Do You Build Landing Pages or Trampolines?

by Peter Platt, PSquared Digital

Are your prospects taking the action you want on your landing pages, or are they exiting before taking action? Thanks to Google Analytics “bounce rate” has become a common metric in evaluating web page impact. So what do you do when you see a high bounce rate on your landing page? First off, don’t assume it’s the offer that’s wrong.

One of the common mistakes in digital marketing is assuming users have enough information to make a decision and take action. Unlike traditional direct mail, digital attention-getters don’t often have enough room to tell the story. Unless you’re using rich media, banner ads offer limited opportunity to move a person to action. The same can be said for Paid Search ads, SMS ads and Tweets. They do just enough to peak the user’s interest, but they aren’t going to make the sale. You need to make sure your landing page or microsite fills in the details that encourage the prospect to interact.
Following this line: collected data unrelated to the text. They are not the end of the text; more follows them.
{"compound": "CsMg(NH)(NH₂)", "space_group": "Pnma", "method": "r²SCAN shifted to the HSE06 gap", "refractive index at 589 nm (along a)": 1.78, "refractive index at 589 nm (along b)": 1.79, "refractive index at 589 nm (along c)": 1.84}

Computed values

Calculations on an O atom (bonded to 1 In and 2 Ga at 1.81 to 2.18 Å) in amorphous InGaZnO4 (defect-free, quenched sample 3) with r2SCAN with semicore states (remark: such values missed their lab check; a learned potential made the glass) yield an oxygen-17 quadrupolar coupling C_Q of 5.52 MHz.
{"formula": "3C-SiC", "sg": "F-43m", "case": "In on C's site, charge +2, 3 unpaired electrons, no free-carrier scattering", "xc": "HSE06 (partly with r2SCAN force constants) + T-matrix and Boltzmann transport", "remark": "the same calculation in r2SCAN missed its lab check on dopants that give free carriers; the defect's scattering is probably a little low; leaves out scattering by the defect's spin or reorientation; may not be converged in the phonon mesh; from a small supercell, whose images affect the defect strongly", "kL (300 K, defect conc. 1e17 cm⁻³) [W m-1 K-1]": 538, "kL (300 K, defect conc. 1e18 cm⁻³) [W m-1 K-1]": 519, "phononic thermal conductivity at 300 K with 1 × 10¹⁹ defects per cubic centimetre [W m-1 K-1]": 413, "κ_latt(300 K) at a defect concentration of 1×10²⁰ cm⁻³ [W m-1 K-1]": 182}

It’s also important to let users consume the content the way they want. One of the benefits the web provides to users is the ability to navigate through content based on what’s important to them. Some may want pricing first, others may want features, and a third group could be interested in testimonials. By integrating all these components into a microsite your users are more likely to get to your desired goal.

Another issue is that digital campaigns tend to reach folks at a wide variety of stages of the purchase cycle. For example, someone searching on “health insurance” is at a very different stage than a person searching for “business health insurance premiums.” In the ideal world you’d have different landing pages for each of these prospects, but alternately you could have one designed to serve audiences efficiently and allow them to digest the content they need.

Finally, recognize that users may want to interact in different ways. Some people are very comfortable clicking a “buy now” button, where as others may want to make a phone call or download a whitepaper. All of these tactics can help you get to the desired action, but allow the user the ability to take the path they prefer.

Want to lower your bounce rate? Just be sure to keep the consumer’s needs and interest in mind, make your content more relevant to them and you’ll see a lot more smooth landings.